Agriculture, 2025, vol. 15, issue 16, 1-20

Abstract: With the development of smart agriculture, the precise identification of fruit tree trunks by orchard management robots has become a key technology for achieving autonomous navigation. To solve the issue of tree trunks being hard to see against their background in orchards, this study introduces PCC-YOLO (PENet, CoT-Net, and Coord-SE attention-based YOLOv8), a new trunk detection model based on YOLOv8. It improves the ability to identify features in low-contrast situations by using a pyramid enhancement network (PENet), a context transformer (CoT-Net) module, and a combined coordinate and channel attention mechanism. By introducing a pyramid enhancement network (PENet) into YOLOv8, the model’s feature extraction ability under low-contrast conditions is enhanced. A context transformer module (CoT-Net) is then used to strengthen global perception capabilities, and a combination of coordinate attention (Coord-Att) and SENetV2 is employed to optimize target localization accuracy. Experimental results show that PCC-YOLO achieves a mean average precision (mAP) of 82.6% on a self-built orchard dataset (5000 images) and a detection speed of 143.36 FPS, marking a 4.8% improvement over the performance of the baseline YOLOv8 model, while maintaining a low computational load (7.8 GFLOPs).
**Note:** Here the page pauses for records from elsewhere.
Task: estimate the r²SCAN+U result for tetragonal Mg30NiFeO32 (P4/mmm).
Answer: maximum phonon wavenumber 696 cm^-1, ωLO,max at Γ 695 cm^-1, DOS-weighted average phonon frequency ωav 395 cm^-1, Debye temperature from the mean lattice vibrational frequency 758 K, widest gap in the phonon density of states 0 cm^-1 and ZPVE 73.5 meV per atom

Q: What does r²SCAN give for orthorhombic YNiPb (Pnma)?
A: The maximum phonon wavenumber is 191 cm^-1, the DOS-weighted average phonon frequency ωav is 120 cm^-1, the Debye temperature from the mean lattice vibrational frequency is 229 K, the widest gap in the phonon density of states is 0 cm^-1, the ZPVE is 22.2 meV per atom and the constant-volume specific heat (Cv, 298 K) is 0.204 J/(g K).

Task: estimate the r²SCAN result for Ca3PbH2 (Cmcm).
Answer: maximum phonon wavenumber 1118 cm^-1, ωLO,max at Γ 1118 cm^-1, DOS-weighted average phonon frequency ωav 414 cm^-1, Debye temperature from the mean lattice vibrational frequency 795 K, widest gap in the phonon density of states 620 cm^-1 and ZPVE 77.0 meV per atom

Q: What does r²SCAN+U give for monoclinic Co(VO)2(PO4)2 (P2_1/c)?
A: The maximum phonon wavenumber is 1194 cm^-1, the ωLO,max at Γ is 1194 cm^-1, the DOS-weighted average phonon frequency ωav is 483 cm^-1, the Debye temperature from the mean lattice vibrational frequency is 926 K, the widest gap in the phonon density of states is 131 cm^-1 and the ZPVE is 89.8 meV per atom.

Q: What does r²SCAN+U give for rhombohedral In2GaVO6 (R3)?
A: The maximum phonon wavenumber is 662 cm^-1, the DOS-weighted average phonon frequency ωav is 347 cm^-1, the Debye temperature from the mean lattice vibrational frequency is 666 K, the widest gap in the phonon density of states is 9 cm^-1, the ZPVE is 64.6 meV per atom and the constant-volume specific heat (Cv, 298 K) is 0.434 J/(g K).

Task: estimate the r²SCAN result for Na5Er4Si4O16F (I-4).
Answer: maximum phonon wavenumber 1044 cm^-1, ωLO,max at Γ 1041 cm^-1, DOS-weighted average phonon frequency ωav 392 cm^-1, Debye temperature from the mean lattice vibrational frequency 751 K, widest gap in the phonon density of states 286 cm^-1 and ZPVE 72.8 meV per atom

Task: estimate the r²SCAN result for Ag2BeSiS4 (I-4).
Answer: maximum phonon wavenumber 569 cm^-1, ωLO,max at Γ 569 cm^-1, DOS-weighted average phonon frequency ωav 258 cm^-1, Debye temperature from the mean lattice vibrational frequency 495 K, widest gap in the phonon density of states 72 cm^-1 and ZPVE 48.0 meV per atom

Q: What does r²SCAN+U give for trigonal Sr3Fe2NbO9 (P-3m1) (remark: has imaginary modes; may be too low, without LO-TO splitting)?
A: The maximum phonon wavenumber is 835 cm^-1.

Q: What does r²SCAN give for rhombohedral NaScS2 (R-3m)?
A: The maximum phonon wavenumber is 386 cm^-1, the ωLO,max at Γ is 386 cm^-1, the DOS-weighted average phonon frequency ωav is 210 cm^-1, the Debye temperature from the mean lattice vibrational frequency is 403 K, the widest gap in the phonon density of states is 0 cm^-1 and the ZPVE is 39.0 meV per atom.

Task: estimate the r²SCAN result for BaPd2O3 (I41/amd).
Answer: maximum phonon wavenumber 680 cm^-1, ωLO,max at Γ 680 cm^-1, DOS-weighted average phonon frequency ωav 297 cm^-1, Debye temperature from the mean lattice vibrational frequency 570 K, widest gap in the phonon density of states 141 cm^-1 and ZPVE 55.2 meV per atom

Task: estimate the r²SCAN result for monoclinic SrBiCuOSe2 (P2_1/m).
Answer: maximum phonon wavenumber 580 cm^-1, ωLO,max at Γ 576 cm^-1, DOS-weighted average phonon frequency ωav 154 cm^-1, Debye temperature from the mean lattice vibrational frequency 296 K, widest gap in the phonon density of states 178 cm^-1 and ZPVE 28.7 meV per atom

Q: What does r²SCAN+rVV10 give for tetragonal BiMgO2F (P4mm)?
A: The maximum phonon wavenumber is 633 cm^-1, the ωLO,max at Γ is 632 cm^-1, the DOS-weighted average phonon frequency ωav is 315 cm^-1, the Debye temperature from the mean lattice vibrational frequency is 604 K, the widest gap in the phonon density of states is 22 cm^-1 and the ZPVE is 58.5 meV per atom.

When LaAl2 (Fd-3m) is measured, the Debye temperature is 374 K (cubic Laves).
Q: What does r²SCAN give for MgCu2-type lanthanum dialuminide?
A: The maximum phonon wavenumber is 312 cm^-1, the DOS-weighted average phonon frequency ωav is 177 cm^-1, the Debye temperature from the mean lattice vibrational frequency is 339 K, the widest gap in the phonon density of states is 53 cm^-1, the ZPVE is 32.9 meV per atom and the constant-volume specific heat (Cv, 298 K) is 0.363 J/(g K).

Task: estimate the r²SCAN+rVV10 result for orthorhombic C4H6N4O2 (Cmcm).
Answer: maximum phonon wavenumber 3347 cm^-1 and ωLO,max at Γ 3338 cm^-1

Q: What does r²SCAN+rVV10 give for orthorhombic RbSm2CuSe4 (Cmcm)?
A: The maximum phonon wavenumber is 216 cm^-1, the ωLO,max at Γ is 216 cm^-1, the DOS-weighted average phonon frequency ωav is 121 cm^-1, the Debye temperature from the mean lattice vibrational frequency is 232 K, the widest gap in the phonon density of states is 0 cm^-1 and the ZPVE is 22.5 meV per atom.

Q: What does r²SCAN+U give for trigonal ZnInMoF6 (P312)?
A: The maximum phonon wavenumber is 501 cm^-1, the ωLO,max at Γ is 497 cm^-1, the DOS-weighted average phonon frequency ωav is 232 cm^-1, the Debye temperature from the mean lattice vibrational frequency is 444 K, the widest gap in the phonon density of states is 21 cm^-1 and the ZPVE is 43.1 meV per atom.

Task: estimate the r²SCAN+rVV10 result for tetragonal ordered FeSe0.5S0.5 (P4mm) (remark: may be too low, without LO-TO splitting).
Answer: maximum phonon wavenumber 346 cm^-1

Q: What does r²SCAN give for orthorhombic Zr4ON3 (Cmmm)?
A: The maximum phonon wavenumber is 614 cm^-1, the DOS-weighted average phonon frequency ωav is 314 cm^-1, the Debye temperature from the mean lattice vibrational frequency is 602 K, the widest gap in the phonon density of states is 65 cm^-1, the ZPVE is 58.4 meV per atom and the constant-volume specific heat (Cv, 298 K) is 0.382 J/(g K).

Q: What does r²SCAN+U give for orthorhombic V3O5F (Pmn2_1)?
A: The maximum phonon wavenumber is 766 cm^-1, the ωLO,max at Γ is 765 cm^-1, the DOS-weighted average phonon frequency ωav is 377 cm^-1, the Debye temperature from the mean lattice vibrational frequency is 724 K, the widest gap in the phonon density of states is 0 cm^-1 and the ZPVE is 70.2 meV per atom.

Task: estimate the r²SCAN+rVV10 result for orthorhombic BiAsS3 (Pnma).
Answer: maximum phonon wavenumber 339 cm^-1, ωLO,max at Γ 339 cm^-1, DOS-weighted average phonon frequency ωav 167 cm^-1, Debye temperature from the mean lattice vibrational frequency 320 K, widest gap in the phonon density of states 0 cm^-1 and ZPVE 31.0 meV per atom

Task: estimate the r²SCAN+rVV10 result for monoclinic NdSBr (P2_1/c).
Answer: maximum phonon wavenumber 343 cm^-1, ωLO,max at Γ 343 cm^-1, DOS-weighted average phonon frequency ωav 150 cm^-1, Debye temperature from the mean lattice vibrational frequency 287 K, widest gap in the phonon density of states 0 cm^-1 and ZPVE 27.9 meV per atom

Q: What does r²SCAN+U give for tetragonal FeV2O4 (I4_1/a)?
A: The maximum phonon wavenumber is 668 cm^-1, the DOS-weighted average phonon frequency ωav is 364 cm^-1, the Debye temperature from the mean lattice vibrational frequency is 698 K, the widest gap in the phonon density of states is 0 cm^-1, the ZPVE is 67.7 meV per atom and the constant-volume specific heat (Cv, 298 K) is 0.600 J/(g K).

Q: What does r²SCAN give for tetragonal AgZn2AlO4 (I-42m)?
A: The maximum phonon wavenumber is 795 cm^-1, the ωLO,max at Γ is 795 cm^-1, the DOS-weighted average phonon frequency ωav is 341 cm^-1, the Debye temperature from the mean lattice vibrational frequency is 654 K, the widest gap in the phonon density of states is 151 cm^-1 and the ZPVE is 63.4 meV per atom.

Q: What does r²SCAN give for tetragonal YNi2Ge2 (I4/mmm)?
A: The maximum phonon wavenumber is 265 cm^-1, the DOS-weighted average phonon frequency ωav is 169 cm^-1, the Debye temperature from the mean lattice vibrational frequency is 324 K, the widest gap in the phonon density of states is 0 cm^-1, the ZPVE is 31.4 meV per atom and the constant-volume specific heat (Cv, 298 K) is 0.333 J/(g K).

Task: estimate the r²SCAN result for Li4MoO5 (P-1).
Answer: maximum phonon wavenumber 861 cm^-1, ωLO,max at Γ 861 cm^-1, DOS-weighted average phonon frequency ωav 390 cm^-1, Debye temperature from the mean lattice vibrational frequency 748 K, widest gap in the phonon density of states 0 cm^-1 and ZPVE 72.6 meV per atom

Task: estimate the r²SCAN result for orthorhombic Ba3Pt4Al4 (Cmcm).
Answer: maximum phonon wavenumber 357 cm^-1, DOS-weighted average phonon frequency ωav 145 cm^-1, Debye temperature from the mean lattice vibrational frequency 279 K, widest gap in the phonon density of states 93 cm^-1, ZPVE 27.0 meV per atom and constant-volume specific heat (Cv, 298 K) 0.199 J/(g K)

Q: What does r²SCAN+rVV10 give for orthorhombic Ba2ZnS3 (Pnma)?
A: The maximum phonon wavenumber is 328 cm^-1, the ωLO,max at Γ is 328 cm^-1, the DOS-weighted average phonon frequency ωav is 160 cm^-1, the Debye temperature from the mean lattice vibrational frequency is 306 K, the widest gap in the phonon density of states is 17 cm^-1 and the ZPVE is 29.7 meV per atom.

Q: What does r²SCAN give for orthorhombic Mg(OH)F (magnesium hydroxyfluoride) (Pnma)?
A: The maximum phonon wavenumber is 3830 cm^-1, the ωLO,max at Γ is 3830 cm^-1, the DOS-weighted average phonon frequency ωav is 688 cm^-1, the Debye temperature from the mean lattice vibrational frequency is 1319 K, the widest gap in the phonon density of states is 2879 cm^-1 and the ZPVE is 127.9 meV per atom.

Q: What does r²SCAN give for monoclinic Cs2RbFe(CN)6 (P2_1/c)?
A: The maximum phonon wavenumber is 2178 cm^-1, the DOS-weighted average phonon frequency ωav is 477 cm^-1, the Debye temperature from the mean lattice vibrational frequency is 915 K, the widest gap in the phonon density of states is 1573 cm^-1, the ZPVE is 88.7 meV per atom and the constant-volume specific heat (Cv, 298 K) is 0.535 J/(g K).

Task: estimate the r²SCAN+rVV10 result for triclinic C5H9N2NaO6 (P-1).
Answer: maximum phonon wavenumber 3644 cm^-1, ωLO,max at Γ 3644 cm^-1, DOS-weighted average phonon frequency ωav 1033 cm^-1, Debye temperature from the mean lattice vibrational frequency 1982 K, widest gap in the phonon density of states 1440 cm^-1 and ZPVE 192.2 meV per atom

Q: What does r²SCAN+U+rVV10 give for trigonal Na3MoCl6 (sodium hexachloromolybdate(III)) (P-31c)?
A: The maximum phonon wavenumber is 325 cm^-1, the DOS-weighted average phonon frequency ωav is 166 cm^-1, the Debye temperature from the mean lattice vibrational frequency is 318 K, the widest gap in the phonon density of states is 34 cm^-1, the ZPVE is 30.8 meV per atom and the constant-volume specific heat (Cv, 298 K) is 0.620 J/(g K).

Task: estimate the r²SCAN+U result for orthorhombic GeV2O4F2 (Pnma).
Answer: maximum phonon wavenumber 836 cm^-1, DOS-weighted average phonon frequency ωav 388 cm^-1, Debye temperature from the mean lattice vibrational frequency 745 K, widest gap in the phonon density of states 79 cm^-1, ZPVE 72.2 meV per atom and constant-volume specific heat (Cv, 298 K) 0.599 J/(g K)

The model demonstrates a superior balance of accuracy, speed, and computational cost compared to results for the baseline YOLOv8 and other common YOLO variants, offering an efficient solution for the real-time autonomous navigation of orchard management robots.

Keywords: orchard management robot; YOLOv8; trunk detection; attention mechanism (search for similar items in EconPapers)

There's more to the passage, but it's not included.